* [Task instructions]
Using the message about two ENBD issues, please mark each statement yes or no according to whether it agrees with the message, and quote the deciding words exactly.
1. The select call waits on several sockets for read.
2. The mmap problem is going to be taken up again later.
3. Logging takes no CPU.

[ENBD] Two ENBD issues
Peter T. Breuer
ptb@it.uc3m.es
Wed, 27 Sep 2000 23:35:24 +0200 (MET DST)
"A month of sundays ago Daniel Shane wrote:"
> Hi,
Hi .. good to hear from you. I've been completely whacked by start of
term , department moving into new building, etc.
> Sorry for the delay, I will come back to the mmap problem later, but I
> have two issues right now.
>
> I dont know if you have an idea but, here is what happens.
>
> When a client shutsdown, nbd-server will sometimes use all the available
> CPU until another client reconnects (and sometimes not). Here is what a
> strace -p xxx shows :
> ]
> ....
> select(9, [8], NULL, [8], {360, 0}) = 1 (in [8], left {360, 0})
> read(8, "", 76) = 0
> select(9, [8], NULL, [8], {360, 0}) = 1 (in [8], left {360, 0})
> read(8, "", 76) = 0
Yes, well this is a wait (select) on a single socket for read.
It's also waiting for error. It's a 6 minute timeout, so what is
happening is obviously that it is getting an error return on the socket
immediately. It's followed by a zero read, so that seems likely.
I believe this must be the low level timeout on ALL network reads that I
introduced in order to comabt the lack of a network timeout in linux.
It doesn't help if the resd starts and then blocks, but it helps some.
if (select(self->sock+1,rfds,NULL,efds,timeout) <= 0) {
PERR("Read timed out in readnet: %m\n");
return -ETIME;
}
res = read(self->sock, buf, len);
You should see the error message in the log. This is probably what is
causing high CPU activity. Logging burns cpu.
(The timeout was 3*negotiate_timeout (3*120 = 360), but I reduced it in
2.4.14, or near.)
> 100% CPU usage. I had the same kind of poblem once with broken pipes,
> maybe there was a signal that wasnt caught idicating that the client has
> broken the link. But the read returns 0...
I believe that this is just fast retry, error, log message, retry,
error, log message, ...

* [Data for analysis]
Within HSE06 with spin-orbit coupling, Pb3O4 in #55 is found to have a calculated E_gap of 1.82 eV. Experimentally, Pb3O4 (red lead, P42/mbc) has a band gap of 2.14 eV.
Within DFT-HSE06, Mn3NbO8 in #1 is found to have a cell volume per atom of 9.9 Å^3/atom.
Within r2SCAN+rVV10, LiGa2AlTe3 in P2/c is found to have a bulk modulus B0 of 39 GPa.
Within DFT-PBEsol, a (110) slab of Zr2MoN2 in #139 is found to have a work function Φ of 2.94 eV.
Within r2SCAN+rVV10, a (35-1) slab of Sc2Zr8Ir9AuSb10 in #8 (remark: may be polar) is found to have an E_surf of 1.90 J/m².
BaHf2N3 in #164 was studied in DFT-r2SCAN, where its ωp,mid/ωp,max (principal values) equals 1, its flat-surface solar absorptance equals 55 %, its T_vis (daylight, 10 nm thick film) equals 86 %, its plasmonic figure of merit −ε′/ε″ at 633 nm equals 0.00, its power reflection coefficient at 633 nm equals 15 % and its polarization-dependent reflectance difference (633 nm) equals 3 points.
NaCaMgSbSe in P3m1 was studied in DFT-r2SCAN, where its bulk modulus B0 equals 40 GPa.
Within DFT-r2SCAN, a (01-15) slab of Pb2ZrTiO6 in #160 is found to have an E_surf of 1.07 J/m².
Within DFT-r2SCAN, a (01-11) slab of GeSiB38As38 in #143 (remark: may be polar) is found to have an E_surf of 1.74 J/m².
Within r2SCAN+rVV10, Al2Te5 in I4/m is found to have a formation energy of -0.38 eV/atom.
Within r2SCAN+rVV10, Cs2HgSnTe4 in #125 is found to have a net magnetization of 0.00 μ_B/atom.
A (100) slab of ScGaTi2Sn2Nb2O16 in #3 was studied in DFT-r2SCAN, where its E_surf equals 1.82 J/m².
Within DFT-r2SCAN, Pd3AuO4 in #65 is found to have a formation energy of -0.42 eV/atom.
AlTiBO5 in P21/c was studied in r2SCAN+U, where its formation energy equals -3.13 eV/atom.
Within DFT-r2SCAN, Zn15Al4O20 in #82 is found to have a formation energy of -1.94 eV/atom.
AcZnIn in P63mc (spin-orbit: if heavy) was studied in the Boltzmann equation for a metal (on r2SCAN's electron-phonon coupling, with PBEsol's spin-orbit correction), where its r2SCAN electron-phonon resistivity at 300 K, SOC-corrected where applicable equals 53.29 μΩ·cm, its lowest principal value of ρe-ph at 300 K from r2SCAN with any correction for spin-orbit interaction equals 39.47 μΩ·cm, its r2SCAN electrical resistivity anisotropy ratio (max/min, including any SOC correction) equals 4.51, its electron λ_mfp (300 K, r2SCAN, any SOC correction applied) equals 30.4 nm, its electron mean free time in the Drude model at 300 K equals 34.7 fs and its line resistivity at 8 nm linewidth and 300 K (square cross-section, r2SCAN with any spin-orbit coupling correction) equals 112.3 μΩ·cm.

* [Output of the task]
1. No: "this is a wait (select) on a single socket for read"
2. Yes: "I will come back to the mmap problem later"
3. No: "Logging burns cpu."